On Fri, May 6, 2011 at 7:11 PM, Jeff Darcy
<address@hidden> wrote:
On 05/05/2011 04:23 PM, Edward Shishkin wrote:
> The straightforward solution is to serialize read-modify-writes.
> I wonder if GlusterFS has any per-file serialization means,
> that would allow to resolve this problem. Or maybe there are
> possibilities to create such means. Any hints would be highly
> appreciated.
At a first approximation, you could just wrap the read-modify-write in
POSIX locks. That would conflict with other uses of POSIX locks, though,
and might not address the issue of "self-conflict" induced e.g. by some
of the performance translators issuing parallel writes to the same fd.
There is an "oplock" translator in CloudFS which was co-developed with
the encryption translator you're working on and which attempts to
provide the necessary conflict detection without scalability-destroying
serialization.
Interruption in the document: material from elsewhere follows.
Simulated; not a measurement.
{"formula": "Cu2ScGaO4", "space_group": "P-3m1", "property": "point defect", "of": {"defect": "Zr on Sc's site"}, "method": {"name": "r²SCAN supercell at one k-point, searched from several starting structures in PBEsol, corrected for its size, and set against HSE06's band edges", "program": "VASP 6.6.1, with our DFT code for the band edges and the permittivity, and pydefect 0.10.1 for the correction"}, "notes": ["Charges from +1 to −1 were calculated, in a supercell of 96 atoms whose images lie 10.7 Å apart. There, at one mean-value k-point, away from Γ, VASP relaxed nine defect structures with PBEsol, and then, with r²SCAN, the best at each charge that the defect held. A relaxation stops, often at its first step in the second functional, once it is predicted to gain under 4 meV more in the first or 8 meV in the second, and that gain is counted. One that runs out of steps may have up to 50 meV left. The size correction (after Kumagai and Oba) uses a static permittivity of 7.4 to 13.1 by axis.", "O₂ is taken as no richer than at 1000 K and 1 bar, and all else is at 0 K.", "The remaining notes are on the crystal's structure and ground state.", "r²SCAN binds monovalent Cu in oxides too weakly against divalent Cu and the metal, by about 0.1 eV for each Cu atom in our test against measurement. So it makes Cu₂O unstable against CuO and Cu, though the real one is stable.", "r²SCAN puts Cu's and Ag's filled d levels too high, so such a compound's gap is typically 0.8 to 1.5 eV too narrow, and can close."], "caution": "Some of these results are doubtful; see the notes after them.", "values": {"host_band_gap_eV": 2.52, "stable_charges": [1, 0], "transition_levels": [{"charges": "+1/0", "above_valence_band_eV": 2.46, "below_conduction_band_eV": 0.06, "kind": "shallow donor"}], "formation_energy_with_fermi_level_at_valence_band_top_eV": {"+1": 0.05, "0": 2.52}, "formation_energy_with_fermi_level_in_mid_gap_eV": 1.31, "growth_for_these_energies": {"favours_the_defect": "most", "chemical_potentials_from_elements_at_0_K_eV": {"Zr": -8.14, "Sc": -7.33}, "in_equilibrium_with": ["the phases into which the crystal would decompose, in its place", "elemental Cu", "solid CuO from the Materials Project", "solid Sc₂O₃ from the Materials Project", "solid ZrO₂ from the Materials Project"]}}, "structure": {"cell": {"a": 3.092, "c": 11.411}, "sites": [["Cu", "2d", "1/3", "2/3", 0.2538], ["Sc", "1a", 0, 0, 0], ["Ga", "1b", 0, 0, 0.5], ["O", "2d", "1/3", "2/3", 0.0937], ["O", "2d", "1/3", "2/3", 0.4154]], "relaxed_in": "r²SCAN", "starting_structure": "a calculated one from the Open Quantum Materials Database"}, "ground_state": {"method": "r²SCAN", "program": "our DFT code", "energy_above_hull_meV_per_atom": 38, "magnetic_order": "none"}, "notes_on_the_results": {"notes": ["Aligned by the mean electrostatic potential, HSE06's valence-band top lies 0.76 eV below r²SCAN's, and its conduction-band bottom 0.35 eV above r²SCAN's, whose gap is 1.41 eV with the supercell's settings. Unless it is said below, a deep level stays put while those edges move, so its depth changes by that edge's shift.", "The level (+1/0) is shallow: no deeper state of its electron was found by a search that began in PBEsol, and a hydrogen-like model with a calculated band mass of 0.5 free-electron masses binds it by roughly 0.058 eV.", "At a charge of +1, it has 6 O at 2.08 Å, where Sc had 6 O at 2.08 Å.", "These energies put the crystal 38 meV per atom above its competing phases of other formulas, so it is taken as level with them, which narrows the chemical potentials' range or fixes them.", "Where Zr has a partly filled d or f shell, its levels are less sure, since r²SCAN misplaces such a shell. At a charge of −1 the extra electrons spread widely from each of the search's usual starting structures that settled in PBEsol, whose conduction band lies too low. So three distorted starting structures were relaxed again at a k-point where that band lies 0.72 eV higher. None gave a settled structure with those electrons localised in the gap. A DX centre isn't ruled out.", "Only the nearest neighbours are listed, so longer bonds may be left out. HSE06 often makes so wide a gap too narrow, by a few tenths of an eV or, in the widest, by over 2 eV, so levels may lie further from one edge or both than is given, and one just inside the true gap may be missed. The edges' error also passes into the formation energies of charged states, and of those with a shallow or localised carrier."], "on_the_method": {"known_error": "Twenty donors' levels were 0.15 eV from measured ones on average, but the seven deeper than 0.1 eV were 0.4 off and the worst 1.4; formation energies were 0.5 eV off for Schottky and Frenkel pairs, nearly all in halides, and a like calculation of neutral oxygen vacancies was 0.8 eV off."}}, "run_times": {"this_property": ["Our DFT code, r²SCAN single point (8 atoms, 144 k-points): 5 s on 4 vCPUs (AMD EPYC).", "Our DFT code, HSE06 single point with band energies (8 atoms, 225 k-points, bands at 3 k-points): 69 s on 16 vCPUs (AMD EPYC).", "Our DFT code, r²SCAN single point with band energies (8 atoms, 225 k-points, bands at 4 k-points): 9 s on 4 vCPUs (AMD EPYC).", "Our DFT code, r²SCAN DFPT Γ-point phonons, permittivity and Born charges with their ground state (8 atoms, 225 k-points, further k-points of its own for the field's response): 17 s on 16 vCPUs (AMD EPYC).", "pydefect, finite-size charge corrections, 8 runs: 2 to 3 s each on 4 vCPUs, summing to 17 s.", "Its runs, timed or not, include those on the perfect crystal, and any on an element, but not those behind its hull of competing phases."]}}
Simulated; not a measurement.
{"formula": "TlCoInF6", "space_group": "C2/m", "property": "effective masses", "method": {"name": "r²SCAN+U without spin–orbit coupling or phonons, as the bare bands' conductivity masses, averaged over each edge's carriers at 300 K", "program": "The DFT code and BoltzTraP2 26.3.1"}, "notes": ["A carrier's mass is the harmonic mean over directions.", "The distance to the next band is the least at one k-point, among the states within 0.1 eV of the edge.", "Spin–orbit coupling on its heavy atoms can change the masses markedly.", "The moments are held in their order, which a real crystal may have lost at 300 K. Another order, even of nearly the same energy, can halve or double a heavy mass.", "Values are capped at 50 mₑ. A heavier mass is only rough, and the interpolation's noise can make it far too light.", "These masses can depend strongly on the U, and with the same U two codes differed by a quarter in one of our tests. Real carriers in such a crystal may hop as small polarons, which are left out.", "Coordinates of k are in the reciprocal axes of the conventional cell.", "The remaining notes are on the crystal's structure and ground state.", "In our tests on five chlorides and bromides, the gap in r²SCAN with a U was up to 1.5 eV too narrow. We have tested no fluoride, whose gap may be several eV too narrow.", "With spin–orbit coupling a gap in r²SCAN+U is usually too narrow, so it needn't be nearer the real one than the gap without.", "r²SCAN+U can choose the wrong magnetic order, or give one to a crystal that really has none.", "With a U, an order of the d orbitals can distort a crystal far more than it really does."], "caution": "Some of these results are doubtful; see the notes after them.", "values": {"electron_mass_mₑ": 1.4, "electron_masses_by_direction_mₑ": {"along c": 0.67, "along b": 2.2, "normal to the bc plane": 5.9}, "electron_density_of_states_mass_mₑ": 3.0, "effective_density_of_conduction_states_at_300_K_per_cm3": 1.3e+20, "conduction_bottom_at": "zone-boundary point k = (1, 0, 0)", "distance_to_the_next_conduction_band_of_its_spin_eV": 0.01, "hole_mass_mₑ": 12, "hole_masses_by_direction_mₑ": {"along b": 4.4, "along a": 38, "normal to the ab plane": "over 50"}, "hole_density_of_states_mass_mₑ": 12, "effective_density_of_valence_states_at_300_K_per_cm3": 1e+21, "valence_top_at": "zone-boundary point k = (0, 0, 0.5)", "distance_to_the_next_valence_band_of_its_spin_eV": 0.11}, "structure": {"cell": {"a": 13.405, "b": 7.431, "c": 7.757, "beta": 125.29}, "sites": [["Tl", "4i", 0.4612, 0, 0.7136], ["Co", "4e", 0.25, 0.25, 0], ["In", "2a", 0, 0, 0], ["In", "2c", 0, 0, 0.5], ["F", "4i", 0.0742, 0, 0.3242], ["F", "4i", 0.3089, 0, 0.0528], ["F", "8j", 0.1153, 0.2083, 0.6851], ["F", "8j", 0.116, 0.2081, 0.0483]], "relaxed_in": "r²SCAN+U (U = 2.3 eV on Co)", "starting_structure": "a calculated one from the Alexandria database"}, "ground_state": {"method": "r²SCAN+U", "program": "dft", "energy_above_hull_meV_per_atom": 30, "magnetic_order": "antiferromagnetic"}, "notes_on_the_results": {"notes": ["Holes, whose edge lies at the zone-boundary point k = (0, 0, 0.5): 4.44 mₑ along b, 38.2 along a and 470 normal to the ab plane, with a harmonic mean of 11.8. Their density-of-states mass, with all bands and valleys, is 11.7 mₑ. At the edge's own wavevector, the next band of its spin lies 0.18 eV lower. Among the states within 0.1 eV of the edge, that vertical distance falls to about 0.11 eV.", "The remaining notes are on the crystal's structure and ground state.", "The crystal's relaxation began in space group Imma with 18 atoms in the primitive cell, and didn't keep that symmetry."], "on_the_method": {"known_error": "We have no test on magnets or on bands as narrow as its holes', whose masses depend strongly on the functional and the U, and whose real carriers often hop as small polarons."}}, "run_times": {"this_property": ["r²SCAN+U single point with band energies, 5 runs (18 atoms, 5×5×5 k-mesh, spin-polarised): from 24 s (bands at 91 k-points) to 2.0 min (bands at 320 k-points) on 16 vCPUs, summing to 5.4 min.", "BoltzTraP2, band interpolation and Boltzmann transport (18 atoms, 8 bands, 617 irreducible k-points): 10 s on 4 vCPUs (AMD EPYC).", "Together these used 88 vCPU-minutes."]}}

The code does need some improvement, though, as has been
discussed on the cloudfs-devel thread you started at
https://fedorahosted.org/pipermail/cloudfs-devel/2011-May/000038.html.
In particular, we need to address not just race conditions but also e.g.
forward-progress guarantees, and (as I said in that thread) I think
judicious use of server-side request queuing is the way to do that.
You could also look at inodelk() FOP which gets serviced by the locks translator. inodelk() uses a domain based lock space (domain name could be your subvolume name) and is isolated from user application's POSIX fcntl based locks.
Avati